- _WHAT IS BEING ASKED_: Your output should be the entries below, from the first line up to and including the line with "First-principles data", reproduced exactly and with no other lines.

***** THE INPUT *****

the reaction AlCl* + H* → Al* + HCl* on Al-terminated Al3Ti(110) by r²SCAN+rVV10//rev-vdW-DF2 (remark: this method puts whole depositions too far uphill) -> reaction energy at infinite separation of the adsorbed species 1.76 eV
C_i at the asymmetric 22° GB (10 -9 -1 7)/(5 -11 6 7), hcp Ru, 101 sites prescreened with a machine-learned potential, this one at rank 63 from the most stable, 0.84 solute atoms per square nanometre by PBEsol (remark: not checked against measurements) -> solute energy relative to that at its most favourable site in bulk Ru (negative values indicate a segregation tendency) -0.43 eV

First-principles data

Calculations on Cu2HgSnSeS2Te in Cm with r2SCAN yield a crystallographic density D_x of 6.135 g/cm³, a ⟨d_NN⟩ of 2.424 angstrom, a lattice parameter a of 8.236 angstrom, a unit-cell parameter b of 8.219 angstrom, a cell length c of 7.025 angstrom and a conventional unit cell angle β of 125.3 deg.

Calculations on SrMn2Cl6 in P-31m with HSE06 yield a lowest ω_opt(Γ) (< 0 if imaginary) of 62.77 cm-1.

Calculations on In2Ge2Ga2Te3Se3 in Amm2 with PET-MAD-S 1.6 (machine-learned potential) yield a highest zone-center phonon frequency of the computed cell of 180.5 cm-1.

With HSE06, we obtain for BeHg3S4 in P-43m (remark: without LO-TO splitting) a highest phonon wavenumber at q = 0 (without LO–TO splitting) of 467 cm-1.

Calculations on Li2BaP2 in I4/mmm with PET-OMAD-S (machine-learned potential) yield an atomic volume of 19.3 Å³ per atom.

With M06-SX, we obtain for Ta2Pb in I4/mmm ((110) biaxial strain, ε = -2.4%) an electronic density of states near the Fermi level (within about 0.2 eV) of 0.240 states/eV per atom and an average Fermi velocity of 7.673 10⁵ m/s.

With BLYP+D3, we obtain for KBa2PO in P4/mmm an electron effective mass of 0.22 m_0.

Calculations on RbAgPbF6 in P312 with HSE06 yield a calculated E_g^dir of 3.399 eV, a G_VRH of 7.12 GPa, an isotropic Young's modulus in the Voigt–Reuss–Hill (VRH) scheme of 18.98 GPa, a second-order elastic constant C11 of 37.71 GPa, a second-order elastic constant C12 of 24.96 GPa and a second-order elastic constant C13 of 12.62 GPa.

With HSE06, we obtain for zirconium orthosilicate in P6_3mc a ΔE_f of -3.14 eV/atom. In experiments on ZrSiO4 (phase not stated), the formation enthalpy is -2033.4 kJ/mol (298 K).

Calculations on TiMoReS6 in Cm (at 1.5 GPa) with rVV10 yield an atomic volume of 18.0 Å³ per atom.

Calculations on zinc tin antimonide in P-4m2 with PBEsol yield a lowest ω_opt(Γ) (< 0 if imaginary) of 43.62 cm-1, a directionally averaged lattice thermal conductivity κ_L at 300 K of 12.10 W m-1 K-1, a κ_ph(300 K) perpendicular to the c axis of 12.30 W m-1 K-1, a κ_L along the c axis at 300 K of 11.72 W m-1 K-1 and an orientation-averaged phonon thermal conductivity at 300 K for isotopically pure material of 12.40 W m-1 K-1. In the lab, ZnSnSb2 (I-42d) shows a thermal conductivity of 4.1 W/(m K) (polycrystal, 85% dense, 295 K, less the electrons' part, laser flash).

Calculations on BeMg3Te4 in Cm with PBEsol yield an ε(0) of 8.5.

With HSE06, we obtain for VNb2TaC4 in Pmmm a calculated band gap of 0.00 eV.

With r2SCAN, we obtain for Cd6S5Se in P3m1 a lowest ω_opt(Γ) (< 0 if imaginary) of 23.67 cm-1, a directionally averaged lattice thermal conductivity κ_L at 300 K of 7.501 W m-1 K-1, a κ_ph(300 K) perpendicular to the c axis of 8.158 W m-1 K-1 and an orientation-averaged phonon thermal conductivity at 300 K for isotopically pure material of 7.755 W m-1 K-1.

Calculations on HfZr2S2Se4 in P3m1 (pressure: 3 GPa) with HSE06+D3(BJ) yield an atomic volume of 21.6 Å³ per atom.

With r2SCAN, we obtain for AgAlSeTe in Cc a hole effective mass (harmonic mean over directions) of 0.360 m_0 and a highest zone-center phonon frequency of the computed cell of 349.4 cm-1.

Calculated properties

crystal, space group, case, functional, calculated band gap [eV], expt.
NaScP2O7, P21/c, -, DFT-HSE06, 7.20, -
Na2Si2H, C2/c, -, DFT-r2SCAN, 1.44, -
ordered MgSn0.5Ge0.5N2, Pmn21, -, DFT-HSE06, 2.78, -
Ba4InI3, Pm-3m, -, DFT-HSE06, 0.00, -
KCuPdSe5, P21/m, -, DFT-HSE06, 1.80, -
K3GdI3Br3, R3, -, r²SCAN+rVV10, 2.86, -
Hg2Al(BC4N4)3(CN)4, P3m1, -, HSE06+D3, 6.17, -
Al4SiC4, Pnma, -, DFT-HSE06, 2.04, "Al4SiC4 (hexagonal wurtzite-type Al4SiC4, P63mc): band gap = 2.5 eV (phase modulated spectroscopic ellipsometry)"
NaBiF6, R-3, -, an optimally tuned hybrid with spin-orbit coupling, 7.99, -
Fe2WO6, P42/mnm, -, DFT-r2SCAN, 1.50, -
ordered AgIn0.125Ga0.875O2, P1, -, r²SCANh, 1.39, -
AgIn3As2Se2, P-4m2, start: HSE06, GW (G0W0@HSE06), 0.64, -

*****

- _RESULT OF THIS TASK_:
the reaction AlCl* + H* → Al* + HCl* on Al-terminated Al3Ti(110) by r²SCAN+rVV10//rev-vdW-DF2 (remark: this method puts whole depositions too far uphill) -> reaction energy at infinite separation of the adsorbed species 1.76 eV
C_i at the asymmetric 22° GB (10 -9 -1 7)/(5 -11 6 7), hcp Ru, 101 sites prescreened with a machine-learned potential, this one at rank 63 from the most stable, 0.84 solute atoms per square nanometre by PBEsol (remark: not checked against measurements) -> solute energy relative to that at its most favourable site in bulk Ru (negative values indicate a segregation tendency) -0.43 eV

First-principles data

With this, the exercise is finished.